The FT says it is time for country-by-country reporting

Posted on

The FT is emphatic in an editorial this morning: it says the time has come for country-by-country reporting in the extractive industries. As it notes:

The Dodd-Frank Act, which the US Congress passed last year, was designed to reform financial regulation. But it may also prove an important tool in the fight against international corruption. The legislation requires US-listed companies involved in oil, gas or minerals extraction anywhere in the world to report all payments they make to governments to the Securities and Exchange Commission, project by project and country by country. Those that fail to do so face exclusion from US capital markets. Moves are afoot to introduce a similar law in the European Union this year. This is good news.

And as it adds:

Mineral deposits should be a blessing for the country where they are found. More often, however, they are a curse. When citizens do not know how much their governments are paid, they cannot ensure that resource revenues are well spent, or that their country is getting a fair deal. Transparency alone will not make resource-rich countries more open and stable, but without it, nothing will change.

Companies will benefit too. By levelling the playing field on which they compete, transparency legislation reduces the scope for unfair competition through bribes.

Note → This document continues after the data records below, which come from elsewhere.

According to SevenNet-0+D3(BJ) (machine-learned potential), La4TeSe3Cl4 (Fmm2) has a highest zone-centre vibration of the computed cell of 200.2 cm⁻¹.
According to DFT-LDA, ordered GeSe0.5S0.5 (Cm, no. 8) has a highest zone-centre vibration of the computed cell of 310.0 cm⁻¹.
At the SevenNet-l3i5+D3(BJ) (machine-learned potential) level, KMgAgTe2 (I-4m2, no. 119) shows a highest zone-centre vibration of the computed cell of 237.3 cm⁻¹.
According to r2SCAN meta-GGA, K2NaInF6 (Fm-3m, no. 225) has a highest zone-centre vibration of the computed cell of 536.5 cm⁻¹.
According to DFT (PBEsol), Rb2CrF5 (P4/mmm, no. 123) (+4.5% (001) biaxial strain, out-of-plane dimension fixed) has a highest zone-centre vibration of the computed cell of 597.9 cm⁻¹, a largest spin moment on one atom of 2.472 μB, an energy relative to the unstrained cell of 10.13 meV/atom and a mean in-plane stress, positive in tension of 1.765 GPa.
According to PET-OMat-S (machine-learned potential), RuPt (Pmma, no. 51) has a highest zone-centre vibration of the computed cell of 209.5 cm⁻¹.
According to r2SCAN+D3(BJ), HfZrBr8 (P2) has a highest zone-centre vibration of the computed cell of 283.0 cm⁻¹ and an energy of mixing from ZrBr4 and HfBr4 in the P2/c structure of -0.090 meV/atom.
At the EAM (force field) level, PdNi4 (I4/m, no. 87) shows a highest zone-centre vibration of the computed cell of 287.5 cm⁻¹.
At the DFT (PBEsol) level, BaTaNO2 (P4mm, no. 99) shows a highest zone-centre vibration of the computed cell of 903.4 cm⁻¹.
According to PET-OMat-S (machine-learned potential), SrMg2Cu2 (Fmmm, no. 69) has a highest zone-centre vibration of the computed cell of 251.2 cm⁻¹.
At the DFT (PBEsol) level, TiCoNiZn (F222, no. 22) shows a highest zone-centre vibration of the computed cell of 311.9 cm⁻¹.
According to SevenNet-0 (machine-learned potential), Co2MnNiB2 (Fmm2, no. 42) has a highest zone-centre vibration of the computed cell of 510.1 cm⁻¹ and an energy of mixing from CoNiB and CoMnB in the Fmmm structure of 32.76 meV/atom.
According to HSE06 hybrid DFT, Sr2MnHgO2Se2 (Cm, no. 8) has a highest zone-centre vibration of the computed cell of 587.9 cm⁻¹ and a largest spin moment on one atom of 4.034 μB.
According to HSE06 hybrid DFT, Cs2PtH2 (I4/mmm, no. 139) has a highest zone-centre vibration of the computed cell of 1951 cm⁻¹.
According to r2SCAN+D3(BJ), ordered HfSe0.5S1.5 (P-3m1, no. 164) has a highest zone-centre vibration of the computed cell of 334.9 cm⁻¹ and an energy of mixing from HfS2 and HfSe2 in the P-3m1 structure of 2.717 meV/atom.
At the r2SCAN meta-GGA level, Sr2H3Br (P-3m1) shows a highest zone-centre vibration of the computed cell of 1066 cm⁻¹.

I suspect that's as much as I should quote, but the editorial then goes on to dismiss three further arguments. Firstly, it says that to argue that this would benefit the Chinese is wrong. Second, it says that such disclosure cannot undermine the Extractive Industries Transparency Initiative. In fact, it rightly says the EITI would be enhanced. That's a straight rebuttal to Shell. Thirdly it dismisses the idea that such disclosure conflicts with local regulation - the spurious argument put forward by many.

In that case it says:

Requiring transparency for financial market listing is a simple and effective way to stamp this out. It is high time that the EU, and all countries where extractive companies are listed, followed the US lead.

Listing agreements are one way to do this. The EU would be better. And an International Financial Reporting Standards better still.

But of course, despite the mounting pressure the International Accounting Standards Board wtill refuse to act. Why is that?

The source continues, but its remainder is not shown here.